Of all the nasty, disgusting smears lobbied against Supreme Court Justice Brett Kavanaugh during his confirmation, the insinuations that because he was accused of sexual assault, he must be a pedophile, has got to be one of the dirtiest.
The Washington Post has now revived that smear.
The Post’s Ann E. Marimow wrote an article on Tuesday titled “Brett Kavanaugh worried that scandal would end his coaching days. Now the Supreme Court justice is back on the basketball court.” It’s a pretty bland article, and Marimow doesn’t make any insinuations about Kavanaugh in the title or text of the article. The sexual assault allegations against him are only mentioned twice – once leading to a quote from Kavanaugh lamenting the possibility that the uncorroborated smears against him would keep him from coaching his daughter’s basketball team and a second time to talk about team members sitting behind him during his first confirmation hearings.

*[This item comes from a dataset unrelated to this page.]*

{"compound": "Mn2F7", "space_group": "C2/c", "method": "r2SCAN+U+rVV10", "field gradient Vzz (Mn) [×10²¹ V/m²]": 1.64, "field gradient's asymmetry (Mn)": 0.81, "quadrupole coupling size (Mn) [MHz]": 13.1, "highest NQR line (Mn) [MHz]": 3.57}
{"compound": "CaCr2O7", "space_group": "P21", "method": "r²SCAN", "field gradient Vzz (Ca) [×10²¹ V/m²]": 2.29, "field gradient's asymmetry (Ca)": 0.77, "quadrupole coupling size (Ca) [MHz]": 2.26, "highest NQR line (Ca) [MHz]": 0.454}
{"compound": "Ti6MnFe", "space_group": "I4/mmm", "method": "r²SCAN", "field gradient Vzz (Mn) [×10²¹ V/m²]": -0.94, "field gradient's asymmetry (Mn)": 0.00, "quadrupole coupling size (Mn) [MHz]": 7.48, "highest NQR line (Mn) [MHz]": 2.24, "field gradient Vzz (Fe) [×10²¹ V/m²]": 0.37, "field gradient's asymmetry (Fe)": 0.01}
{"compound": "C10H26Cl2N6NiO8", "space_group": "P-1", "method": "r2SCAN+rVV10", "field gradient Vzz (Ni) [×10²¹ V/m²]": 0.61, "field gradient's asymmetry (Ni)": 0.92, "quadrupole coupling size (Ni) [MHz]": 2.38, "highest NQR line (Ni) [MHz]": 1.35, "field gradient Vzz (Cl) [×10²¹ V/m²]": 2.08, "field gradient's asymmetry (Cl)": 0.92}
{"compound": "Sc3Ni4Sn2Si2", "space_group": "Immm", "method": "r²SCAN", "field gradient Vzz (Ni) [×10²¹ V/m²]": -1.88, "field gradient's asymmetry (Ni)": 0.76, "quadrupole coupling size (Ni) [MHz]": 7.38, "highest NQR line (Ni) [MHz]": 4.03, "field gradient Vzz (Sn) [×10²¹ V/m²]": 10.5, "field gradient's asymmetry (Sn)": 0.14}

But it’s where the Post placed Marimow’s article that is so insidious. The article was posted under the Post’s “Public Safety” tag. Other recent articles published under this same tag include one titled “Child hit by bus in Charles County” and another titled “Incident at Walter Reed was a drill, not an active shooter, Navy says.”
So yeah, a story about a man coaching his daughter’s basketball team fits right in.
The National Republican Senate Committee director of data and analytics, Logan Dobson, first noticed the placement of the article.
“tf is this tag, @washingtonpost,” he tweeted. He followed up that tweet with another showing the other articles recently tagged as “Public Safety.”
There is no “public safety” threat over Kavanaugh coaching his daughter’s team. It’s hard to square the tag even if you’re considering the security detail that comes with a member of the Supreme Court, especially one who was deemed guilty by angry activists and a media who hated him before he was accused of anything inappropriate.
It should also be noted that no evidence exists to corroborate any claims made against him. In fact, more evidence exists that he never sexually assaulted anyone. Several accusers have been referred for criminal investigation for lying, while the alleged witnesses identified by other accusers have said they don’t remember Kavanaugh ever doing the things of which he was accused.
This is not the first time the media has made insinuations against the judge over his coaching duties. In September, a USA Today Columnist claimed Kavanaugh was a ”credibly accused sex offender” (he is not) and should not coach young girls on the basketball court, heavily implying that Kavanaugh is a pedophile. USA Today heavily edited the article to remove those insinuations, and attached an editor’s note that read:
“Supreme Court nominee Judge Brett Kavanaugh has told members of the Senate Judiciary Committee he loves coaching his daughters' girls basketball teams, but said in testimony Thursday “thanks to what some of you on this side of the committee have unleashed, I may never be able to coach again.” The intent of this commentary was to address that question. The column was re-edited to more closely reflect that intent and labeled to reflect it as the writer’s opinion.”
The paper never apologized for the original wording of the column.